Adrienne LeBas — Can Social Intermediaries Build the State? Taxation and State-Building in Lagos, Nigeria
Adrienne LeBas — Can Social Intermediaries Build the State? Taxation and State-Building in Lagos, Nigeria
Thursday, February 26, 202612:00 PM - 1:15 PM (Pacific)
Virtual to Public. If prompted for a password, use: 123456
Only those with an active Stanford ID with access to William J. Perry Conference Room in Encina Hall may attend in person.
Why have efforts to improve tax compliance in low-income countries, especially in sub-Saharan Africa, failed? Existing policy and research ignore the central importance of non-state institutions in low-income countries, which both mediate interactions between states and citizens and provide governance in their own right. Can Social Intermediaries Build the State? presents a new theory of how non-state institutions shape tax collection and state-building. Drawing on a field experiment, qualitative work, and survey data from Lagos, Nigeria, the book argues that the strength of social intermediaries and their role in clientelistic exchange makes taxation and state-building more difficult.
ABOUT THE SPEAKER
Adrienne LeBas (PhD, Columbia University) joined American University's Department of Government in the fall of 2009. Prior to joining AU, LeBas was a Prize Research Fellow at Nuffield College, University of Oxford, and Assistant Professor of Political Science and African Studies at Michigan State University. Her research interests include democratic institutions, political violence, and the rule of law. She is the author of the award-winning From Protest to Parties: Party-Building and Democratization in Africa (Oxford University Press, 2011) and articles in the American Political Science Review, the British Journal of Political Science, Comparative Political Studies, the Journal of Democracy, and elsewhere. LeBas also worked as a consultant for Human Rights Watch in Zimbabwe, where she lived from 2002 to 2003.

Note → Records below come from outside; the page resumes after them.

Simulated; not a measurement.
{"formula": "Ti2FeRh5", "space_group": "Pbam", "property": "relaxed structure and formation energy", "method": {"name": "r²SCAN", "program": "dft", "known_error": "On magnetic metals in our tests, it missed measured formation enthalpies by 0.08 eV per atom and volumes by 2% on average. Its competing phases and elements may have used any of our builds. Put on one zero, their energies agreed within 0.13 meV per atom in nine of ten, but about one magnetic run in fifty ended in another state."}, "notes": ["A learned potential took the relaxation's first steps, and DFT finished it. No distortion of lower symmetry was looked for, except any that an order of spins or orbitals brings, so the crystal may be unstable against one.", "The hull is built from a list of measured and predicted phases of these elements, in the same method. Most of those were relaxed by a learned potential and then loosely by DFT, which in a few left the potential's cell as it was.", "In our tests the cohesive energies of 22 transition metals missed by 0.4 eV per atom on average, and a compound carries its elements' errors in proportion.", "The states at the Fermi level are averaged over about 0.1 eV.", "A label such as Rh1 counts that element's sites, in the structure's order.", "The formation energy is relative to ω-Ti (lower in r²SCAN than its usual form), ferromagnetic bcc Fe and fcc Rh.", "Our list of phases has no other structure of this formula, so none was compared.", "r²SCAN puts the magnetic metals Cr, Fe and Co too low in energy beside many of their compounds, so one that has been made can seem unstable, most of all where that element is among its competing phases. In our tests, the formation energies of CoSb, Co₂P, Zr₂Co, HfCo₂, FeGe, FeSi and Cr₃Si lay about 0.1 to 0.2 eV per atom above measured ones, but those of Pt's alloys with Cr or Fe (CrPt₃, FePt, FePt₃ and Fe₃Pt) lay about as far below.", "r²SCAN can give a metal moments that are too large, or that the real one lacks, and can choose the wrong order."], "structure": {"cell": {"a": 5.341, "b": 10.526, "c": 3.961}, "sites": [["Ti", "4g", 0.1849, 0.3609, 0], ["Fe", "2b", 0, 0, 0.5], ["Rh", "2d", 0, 0.5, 0.5], ["Rh", "4g", 0.1983, 0.111, 0], ["Rh", "4h", 0.0651, 0.7571, 0.5]], "relaxed_in": "r²SCAN", "before_relaxation": {"source": "a calculated one from the Alexandria database", "space_group": "Pbam", "cell": {"a": 5.391, "b": 10.626, "c": 3.966}, "sites": [["Ti", "4g", 0.1928, 0.3622, 0], ["Fe", "2b", 0, 0, 0.5], ["Rh", "2d", 0, 0.5, 0.5], ["Rh", "4g", 0.2037, 0.1123, 0], ["Rh", "4h", 0.0568, 0.7564, 0.5]]}}, "values": {"formation_energy_eV_per_atom": -0.644, "energy_above_hull_meV_per_atom": 5, "cohesive_energy_eV_per_atom": 5.8, "band_gap_eV": 0.0, "states_at_fermi_level_per_eV_per_atom": 0.62, "unenhanced_sommerfeld_coefficient_mJ_per_K2_per_mol_of_atoms": 1.45, "density_g_per_cm3": 9.93, "volume_Å3_per_atom": 13.92, "magnetic_order": "antiferromagnetic", "kind_of_order_is_decided_in_this_method": true, "net_moment_μB_per_formula_unit": 0.0, "dimensions_of_bonding": 3, "is_polar": false, "nearest_neighbours_Å": {"Fe–Rh": 2.53, "Ti–Rh": 2.62}, "neighbours": {"Ti": "10 Rh at 2.62 to 2.76 Å and 2 Fe at 2.98 Å [cuboctahedron]", "Fe": "8 Rh (4 at 2.53, 2 at 2.58 and 2 at 2.67 Å) and 4 Ti at 2.98 Å [cuboctahedron]", "Rh1": "4 Ti at 2.65 Å, 2 Fe at 2.67 Å and 6 Rh (2 at 2.73 and 4 at 2.81 Å) [cuboctahedron]", "Rh2": "2 Fe at 2.53 Å, 4 Ti at 2.62 to 2.76 Å and 6 Rh (2 at 2.80 and 4 at 2.81 Å)", "Rh3": "1 Fe at 2.58 Å, 4 Ti (2 at 2.63 and 2 at 2.69 Å) and 7 Rh at 2.67 to 2.81 Å [cuboctahedron]"}, "shortest_distances_of_other_pairs_Å": {"Ti–Ti": 3.53, "Fe–Fe": 3.96}, "lowest_mixture_of_other_formulas": [{"formula": "TiRh2", "space_group": "Pnma", "share_of_atoms": 0.667, "formation_energy_eV_per_atom": -0.785, "structure_is_from": "OQMD"}, {"formula": "Fe9Rh7", "space_group": "Pm-3m", "share_of_atoms": 0.222, "formation_energy_eV_per_atom": -0.226, "structure_is_by_analogy": true}, {"formula": "TiRh3", "space_group": "Pm-3m", "share_of_atoms": 0.111, "formation_energy_eV_per_atom": -0.671, "structure_is_from": "the Materials Project"}], "energy_above_that_mixture_meV_per_atom": 5}, "run_times": {"relaxation_and_ground_state": ["The learned potential PET-OMat, first guess at the structure, which DFT may not use (16 atoms): 9 s on 4 vCPUs (AMD EPYC).", "r²SCAN single point, 2 runs (16 atoms): 17 s (48 k-points, spin-polarised) and 22 s (192 k-points, light settings) on 4 vCPUs.", "r²SCAN single point, 14 runs (spin-polarised): from 15 s (16 atoms, 192 k-points, light settings) to 2.2 min (32 atoms, 224 k-points) on 16 vCPUs (Intel Xeon), summing to 9.6 min.", "r²SCAN relaxation, 3 runs (spin-polarised): from 45 s (16 atoms, 180 k-points, 6 steps) to 64 s (32 atoms, 90 k-points, 5 steps) on 16 vCPUs (Intel Xeon), summing to 2.6 min.", "r²SCAN single point with band energies (32 atoms, 224 k-points, bands at 129 k-points, spin-polarised): 3.4 min on 16 vCPUs (Intel Xeon).", "Together these used 4.2 vCPU-hours."]}}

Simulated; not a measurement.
{"formula": "RbTlCdSe2", "space_group": "C2/m", "property": "orbital make-up of the electronic states", "method": {"name": "r²SCAN+rVV10, with Löwdin's projections of the states", "program": "our DFT code", "known_error": "In our tests on 61 crystals, our DFT code and VASP agreed within 0.05 eV on a centre and 1 point on a share nine times in ten, but another choice of orbitals often changes a share by 10 to 60% of itself, and typically moves a centre by 0.1 eV, or by 0.3 for an early metal's d and 0.7 for a metal's p."}, "notes": ["Our DFT code projects the states on free atoms' orbitals, made orthogonal by Löwdin's method, and our own script averages over energy, so counts and shares are approximate.", "A shell's centre is the mean energy of the middle 80% of its filled states, over all its element's atoms, and its marks are the means around their 10% and 90% points. Its count includes its share of the bonds, so a formally empty shell has one too.", "In our tests against measurement (in arXiv:1505.05245 and arXiv:2007.11150), r²SCAN put the d states of Zn and Cd 1.6 to 3.2 eV too high.", "Energies are from the valence-band top, and states are counted down to −17 eV. A shell may have gaps between its marks, so its centre is a mean and needn't be a level. Weight in a distant band can pull a mark far out, and the centre too.", "The shares of the highest filled and the lowest empty state are means over any states that are degenerate with them. Those within 0.3 eV can differ, since a flatter band nearby can outweigh that state.", "The rest of the states lies in shells that aren't named, such as most elements' outer s, or in no orbital, as between the atoms. Most metals' empty p shells aren't projected on, so their neighbours' counts and shares take in part of that weight.", "These states are calculated without spin–orbit coupling, which would split Rb 4p, Se 4p and Tl 6p.", "The remaining notes are on the crystal's structure and ground state.", "The gap in r²SCAN+rVV10 is typically 20 to 30% too narrow, by our tests."], "caution": "The crystal's structure or ground state is in some doubt; see the notes after the results.", "structure": {"cell": {"a": 17.397, "b": 4.422, "c": 9.764, "beta": 120.18}, "sites": [["Rb", "4i", 0.2307, 0, 0.2377], ["Tl", "4i", 0.435, 0, 0.1028], ["Cd", "4i", 0.0703, 0, 0.4372], ["Se", "4i", 0.1125, 0, 0.7429], ["Se", "4i", 0.3755, 0, 0.6406]], "relaxed_in": "r²SCAN+rVV10", "starting_structure": "a calculated one from the Alexandria database"}, "values": {"filled_shells": {"Rb 4p": {"electrons_per_atom": 6.0, "centre_eV": -10.93, "lower_mark_eV": -11.1, "upper_mark_eV": -10.7}, "Tl 6s": {"electrons_per_atom": 1.8, "centre_eV": -4.76, "lower_mark_eV": -6.2, "upper_mark_eV": -0.7}, "Tl 6p": {"electrons_per_atom": 1.2, "centre_eV": null, "lower_mark_eV": null, "upper_mark_eV": -0.6}, "Cd 4d": {"electrons_per_atom": 10.0, "centre_eV": -8.17, "lower_mark_eV": -8.4, "upper_mark_eV": -8.0}, "Se 4p": {"electrons_per_atom": 5.0, "centre_eV": -1.78, "lower_mark_eV": -4.4, "upper_mark_eV": -0.6}}, "shares_within_0.3_eV_of_the_valence_band_top_percent": {"Se 4p": 79, "Tl 6s": 11, "Tl 6p": 6, "Cd 4d": 2, "the rest": 3}, "shares_within_0.3_eV_of_the_conduction_band_bottom_percent": {"Tl 6p": 65, "Se 4p": 8, "the rest": 27}, "shares_of_the_highest_filled_state_percent": {"Se 4p": 81, "Tl 6s": 12, "Tl 6p": 4, "Cd 4d": 2, "the rest": 2}, "shares_of_the_lowest_empty_state_percent": {"Tl 6p": 65, "Se 4p": 7, "the rest": 28}}, "ground_state": {"method": "r²SCAN+rVV10", "program": "our DFT code", "energy_above_hull_meV_per_atom": 29, "magnetic_order": "none"}, "notes_on_the_results": {"notes": ["Part of Tl 6p lies far down, among the s bands, which pull its lower mark down to −12.2 eV, and can pull its centre too, which comes out at −3.26 eV, so neither is given as a value.", "The highest energy at which Rb 4p holds most of the states is −10.82 eV, with no empty range between that and the next filled states.", "The remaining notes are on the crystal's structure and ground state.", "The crystal's strongest bonds, judged by their lengths, formed layers before its relaxation, and now form a three-dimensional network."]}, "run_times": {"this_property": ["Our DFT code, r²SCAN+rVV10 single point with density of states (10 atoms, 6×6×6 k-mesh, 14×14×14 k-mesh for the density of states): 98 s on 16 vCPUs (Intel Xeon)."]}}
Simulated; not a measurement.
{"formula": "CuNi2Br6", "space_group": "P-1", "property": "effective masses", "method": {"name": "r²SCAN+U+rVV10 without spin–orbit coupling or phonons, as the bare bands' conductivity masses, averaged over each edge's carriers at 300 K", "program": "The DFT code and BoltzTraP2 26.3.1"}, "notes": ["A carrier's mass is the harmonic mean over directions.", "The distance to the next band is the least at one k-point, among the states within 0.1 eV of the edge.", "The moments are held in their order, which a real crystal may have lost at 300 K. Another order, even of nearly the same energy, can halve or double a heavy mass.", "The magnetic cell is 4 times as large as the crystal's primitive cell. That folds the bands, so the next band can be the same one, brought from another wavevector.", "These masses can depend strongly on the U, and with the same U two codes differed by a quarter in one of our tests. Real carriers in such a crystal may hop as small polarons, which are left out.", "The remaining notes are on the crystal's structure and ground state.", "r²SCAN binds monovalent Cu in halides too weakly against divalent Cu and the metal, by 0.3 to 0.5 eV for each Cu atom in our tests against measurement. So it makes the real CuCl, CuBr and CuI unstable, and halides with less Cu too stable.", "r²SCAN+U+rVV10 can choose the wrong magnetic order, or give one to a crystal that really has none."], "caution": "Some of these results are doubtful; see the notes after them.", "values": {"electron_mass_mₑ": 7.2, "electron_masses_by_direction_mₑ": {"at 25° from [110]": 2.9, "at 19° from c": 21, "at 26° from the normal to the bc plane": 35}, "electron_mass_within_layers_mₑ": 6.2, "electron_density_of_states_mass_mₑ": 6.0, "effective_density_of_conduction_states_at_300_K_per_cm3": 3.7e+20, "distance_to_the_next_conduction_band_of_its_spin_eV": 0.01, "hole_mass_mₑ": 1.7, "hole_masses_by_direction_mₑ": {"at 2° from the normal to the bc plane": 0.7, "at 18° from the normal to the ac plane": 5.1, "at 10° from c": 7.2}, "hole_mass_within_layers_mₑ": 1.3, "hole_density_of_states_mass_mₑ": 2.3, "effective_density_of_valence_states_at_300_K_per_cm3": 8.9e+19, "distance_to_the_next_valence_band_of_its_spin_eV": 0.05}, "structure": {"cell": {"a": 3.696, "b": 7.167, "c": 8.705, "alpha": 73.74, "beta": 89.67, "gamma": 77.55}, "sites": [["Cu", "1a", 0, 0, 0], ["Ni", "2i", 0.3195, 0.3368, 0.6684], ["Br", "2i", 0.0603, 0.9271, 0.2996], ["Br", "2i", 0.2986, 0.4002, 0.3663], ["Br", "2i", 0.3132, 0.2717, 0.9678]], "relaxed_in": "r²SCAN+U+rVV10 (U = 2.4 eV on Ni)", "starting_structure": "a calculated one from the Alexandria database"}, "ground_state": {"method": "r²SCAN+U+rVV10", "program": "dft", "energy_above_hull_meV_per_atom": 16, "magnetic_order": "antiferromagnetic", "kind_of_order_is_decided_in_this_method": false}, "notes_on_the_results": {"notes": ["The gap of these bands, 0.52 eV, is well under HSE06's, 1.93, but HSE06 can overstate the gaps of such compounds, so either may be the nearer.", "The real crystal may be a metal, without these band edges.", "The remaining notes are on the crystal's structure and ground state.", "The crystal's relaxation began in space group C2/m with 9 atoms in the primitive cell, and didn't keep that symmetry.", "The crystal has moments on Cu, which has no U, and in our tests on such compounds the gap in r²SCAN+U+rVV10 was typically a third of HSE06's."], "on_the_method": {"known_error": "We have no test on magnets or on bands as narrow as its electrons', whose masses depend strongly on the functional and the U, and whose real carriers often hop as small polarons."}}, "run_times": {"this_property": ["r²SCAN+U+rVV10 single point with band energies, 9 runs (36 atoms, 192 k-points, spin-polarised): from 3.1 min (bands at 138 k-points) to 12 min (bands at 37 k-points) on 16 vCPUs, summing to 59 min.", "BoltzTraP2, band interpolation and Boltzmann transport (36 atoms, 14 bands, 547 irreducible k-points): 7 s on 4 vCPUs (AMD EPYC).", "Together these used 16 vCPU-hours."]}}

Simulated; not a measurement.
{"formula": "Sc2Ag3In3", "space_group": "Pmmm", "property": "relaxed structure and formation energy", "method": {"name": "r²SCAN", "program": "dft", "known_error": "On alloys and other crystals with few anions or none in our tests, it missed measured formation enthalpies by 0.05 eV per atom and volumes by 1.5% on average. Its competing phases and elements may have used any of our builds. Put on one zero, their energies agreed within 0.13 meV per atom in nine of ten, but about one magnetic run in fifty ended in another state."}, "notes": ["A learned potential took the relaxation's first steps, and DFT finished it. No distortion of lower symmetry was looked for, except any that an order of spins or orbitals brings, so the crystal may be unstable against one.", "The hull is built from a list of measured and predicted phases of these elements, in the same method. Most of those were relaxed by a learned potential and then loosely by DFT, which in a few left the potential's cell as it was.", "In our tests the cohesive energies of 22 transition metals missed by 0.4 eV per atom on average, and a compound carries its elements' errors in proportion.", "The states at the Fermi level are averaged over about 0.1 eV.", "A label such as Ag1 counts that element's sites, in the structure's order.", "The formation energy is relative to hcp Sc (ferromagnetic in r²SCAN, unlike the real metal; the moments lower that metal by about 40 meV per Sc atom), fcc Ag and tetragonal In.", "Our list of phases has no other structure of this formula, so none was compared."], "values": {"formation_energy_eV_per_atom": -0.272, "energy_above_hull_meV_per_atom": 89, "cohesive_energy_eV_per_atom": 3.25, "band_gap_eV": 0.0, "states_at_fermi_level_per_eV_per_atom": 0.69, "unenhanced_sommerfeld_coefficient_mJ_per_K2_per_mol_of_atoms": 1.63, "density_g_per_cm3": 7.69, "volume_Å3_per_atom": 20.46, "magnetic_order": "none", "dimensions_of_bonding": 3, "is_polar": false, "nearest_neighbours_Å": {"Ag–In": 3.02, "Sc–Ag": 3.03, "Sc–In": 3.07}, "neighbours": {"Sc": "6 Ag (2 at 3.03 and 4 at 3.08 Å) and 6 In (4 at 3.07 and 2 at 3.11 Å) [cuboctahedron]", "Ag1": "4 Sc at 3.03 Å, 4 Ag at 3.06 Å and 4 In at 3.08 Å [cuboctahedron]", "Ag2": "6 In (2 at 3.02, 2 at 3.08 and 2 at 3.12 Å), 2 Ag at 3.06 Å and 4 Sc at 3.08 Å [cuboctahedron]", "In1": "4 Sc at 3.07 Å, 4 In at 3.08 Å and 4 Ag at 3.12 Å [cuboctahedron]", "In2": "8 Ag (4 at 3.02 and 4 at 3.08 Å) and 4 Sc at 3.07 Å [cuboctahedron]", "In3": "4 Ag at 3.08 Å, 4 In at 3.08 Å and 4 Sc at 3.11 Å [cuboctahedron]"}, "lowest_mixture_of_other_formulas": [{"formula": "ScAg2In", "space_group": "Fm-3m", "share_of_atoms": 0.667, "formation_energy_eV_per_atom": -0.337, "structure_is_from": "the Materials Project"}, {"formula": "Sc2AgIn5", "space_group": "Pbam", "share_of_atoms": 0.333, "formation_energy_eV_per_atom": -0.409, "structure_is_by_analogy": true}], "energy_above_that_mixture_meV_per_atom": 89}, "structure": {"cell": {"a": 4.291, "b": 4.41, "c": 8.651}, "sites": [["Sc", "2q", 0, 0, 0.247], ["Ag", "1b", 0.5, 0, 0], ["Ag", "2t", 0.5, 0.5, 0.2453], ["In", "1d", 0.5, 0, 0.5], ["In", "1e", 0, 0.5, 0], ["In", "1g", 0, 0.5, 0.5]], "relaxed_in": "r²SCAN", "before_relaxation": {"source": "a calculated one from the Alexandria database", "space_group": "Pmmm", "cell": {"a": 4.35, "b": 4.491, "c": 8.577}, "sites": [["Sc", "2q", 0, 0, 0.2476], ["Ag", "1b", 0.5, 0, 0], ["Ag", "2t", 0.5, 0.5, 0.2436], ["In", "1d", 0.5, 0, 0.5], ["In", "1e", 0, 0.5, 0], ["In", "1g", 0, 0.5, 0.5]]}}, "notes_on_the_results": {"notes": ["No lower state came from starting with parallel or opposed spins."]}, "run_times": {"relaxation_and_ground_state": ["The learned potential PET-MAD, first guess at the structure, which DFT may not use (8 atoms): 12 s on 4 vCPUs (AMD EPYC).", "r²SCAN single point, 10 runs (8 atoms): from 8 s (196 k-points, light settings) to 41 s (196 k-points, spin-polarised, light settings) on 4 vCPUs (Intel Xeon), summing to 3.3 min.", "r²SCAN single point, 4 runs (16 atoms, spin-polarised, light settings): from 11 s (112 k-points) to 23 s (108 k-points) on 16 vCPUs (Intel Xeon), summing to 70 s.", "r²SCAN relaxation, 2 runs (8 atoms): 14 s (512 k-points, 4 steps) and 15 s (216 k-points, 7 steps) on 16 vCPUs (Intel Xeon).", "r²SCAN single point with band energies (8 atoms, 294 k-points, bands at 246 k-points): 13 s on 16 vCPUs (Intel Xeon).", "Together these used 44 vCPU-minutes."]}}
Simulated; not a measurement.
{"formula": "RbZn4(BO3)3", "space_group": "P2/c", "property": "surface energy and band edges", "of": {"face": "(1 0 1)", "termination": "2 O, with Zn at 0.25 Å and B at 0.43 Å beneath it as cut"}, "method": {"name": "r²SCAN on a slab, with HSE06 for the band edges that are marked so", "program": "dft", "known_error": "In our tests on ten faces, ionisation energies were on average 0.4 eV off in HSE06 and 0.8 in r²SCAN, and up to 1.1 and 1.7 too low (MgO), and seven faces' affinities 0.3 and 0.4 eV off on average, and up to 0.9 and 1.2; the surface energy is untested."}, "notes": ["The band edges are the crystal's own, and leave out the face's states in the gap.", "The cut breaks 8.2 Rb–O (2.99 to 3.72 Å), 5.4 Zn–O (1.94 to 1.99 Å) and 2.7 B–O (1.34 Å) bonds per nm², for the two new faces together.", "The slab is bare and stoichiometric. A learned potential (PET-OMat) chose its cut and starting positions, from which r²SCAN relaxed it, with its middle held. A reconstruction may have been missed.", "The remaining notes are on the crystal's structure and ground state.", "The gap in r²SCAN is typically 20 to 30% too narrow, by our tests."], "caution": "Some of these results are doubtful; see the notes after them.", "structure": {"cell": {"a": 6.854, "b": 5, "c": 12.696, "beta": 92.46}, "sites": [["Rb", "2e", 0, 0.2289, 0.25], ["Zn", "4g", 0.209, 0.3348, 0.5609], ["Zn", "4g", 0.487, 0.1494, 0.1246], ["B", "2f", 0.5, 0.6538, 0.25], ["B", "4g", 0.1897, 0.1531, 0.9535], ["O", "2f", 0.5, 0.3773, 0.25], ["O", "4g", 0.0436, 0.2525, 0.8914], ["O", "4g", 0.2628, 0.1057, 0.4381], ["O", "4g", 0.2737, 0.2956, 0.0378], ["O", "4g", 0.4065, 0.2087, 0.669]], "relaxed_in": "r²SCAN", "starting_structure": "a measured one from the Crystallography Open Database", "slab": {"atoms": 102, "thickness_A": 17.8, "surface_cell": {"a": 5.0, "b": 14.68, "gamma": 90.0}}}, "values": {"surface_energy_J_per_m2": 0.84, "ionisation_energy_eV": 6.7, "electron_affinity_eV": 3.26, "ionisation_energy_hse06_eV": 7.58, "electron_affinity_hse06_eV": 2.82, "gap_at_face_eV": 3.22, "filled_surface_states_above_valence_top_eV": 0.22, "tensile_surface_stress_averaged_over_directions_N_per_m": -0.3, "outer_atoms_move_out_from_slab_middle_A": {"O": -0.18}}, "ground_state": {"method": "r²SCAN", "program": "dft", "energy_above_hull_meV_per_atom": 4, "magnetic_order": "none"}, "notes_on_the_results": {"notes": ["Relaxing forms new B–O bonds of 1.36 Å in place of severed ones.", "It moves O atoms by up to 1.2 Å, so the values are of a face that has rearranged, and may no longer end as it was cut."]}, "run_times": {"this_property": ["The learned potential PET-OMat, first guess at the structure, which DFT may not use (34 atoms): 16 s on 4 vCPUs (AMD EPYC).", "The learned potential PET-OMat, screening and relaxations of candidate slabs, 4 runs: from 2.8 min (at most 128 atoms, 1 face) to 14 min (at most 128 atoms, 12 faces) on 16 vCPUs, summing to 27 min.", "r²SCAN relaxation in a fixed cell, 5 runs (cell with vacuum): from 40 s (68 atoms, 6 k-points, 7 steps) to 77 s (136 atoms, 6 k-points, 6 steps) on 16 vCPUs (AMD EPYC), summing to 4.8 min.", "r²SCAN single point, 12 runs: from 8 s (34 atoms, 40 k-points) to 10 min (136 atoms, 48 k-points, cell with vacuum) on 16 vCPUs (AMD EPYC), summing to 18 min.", "r²SCAN single point (34 atoms, 32 k-points): 41 s on 4 vCPUs (Intel Xeon).", "r²SCAN single point with band energies, 2 runs (cell with vacuum): 90 s (102 atoms, 8 k-points, bands at 22 k-points) and 2.1 min (136 atoms, 6 k-points, bands at 14 k-points) on 16 vCPUs (AMD EPYC).", "r²SCAN single point with band energies, 2 runs (34 atoms, 18 k-points, bands at 1 k-point): 19 to 25 s each on 4 vCPUs (Intel Xeon).", "HSE06 single point with band energies (34 atoms, 18 k-points, bands at 1 k-point): 19 s on 16 vCPUs (AMD EPYC).", "HSE06 single point, 2 runs (68 atoms, cell with vacuum): 44 s (3 k-points) and 57 s (4 k-points) on 16 vCPUs (AMD EPYC).", "Together these used 15 vCPU-hours.", "These runs were for 4 cuts of its faces together."]}}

Dr. LeBas's research has been supported by grants from the EGAP Metaketa program, the Abdul Latif Jameel Poverty Action Lab (J-PAL), the Harry Frank Guggenheim Foundation, and the Department for International Development (UK), among others. During the 2015-2016 academic year, LeBas was a residential fellow at the Woodrow Wilson International Center for Scholars in Washington, DC. She is currently working on her second solo-authored book, which investigates the reasons for persistent election violence in some democratizing countries. With Jessica Gottlieb of the University of Houston, she is also writing a book on taxation and contradictory logics of state-building in Lagos, Nigeria. In spring 2024, she is a visiting professor at Sciences Po's Centre de recherches internationales in Paris.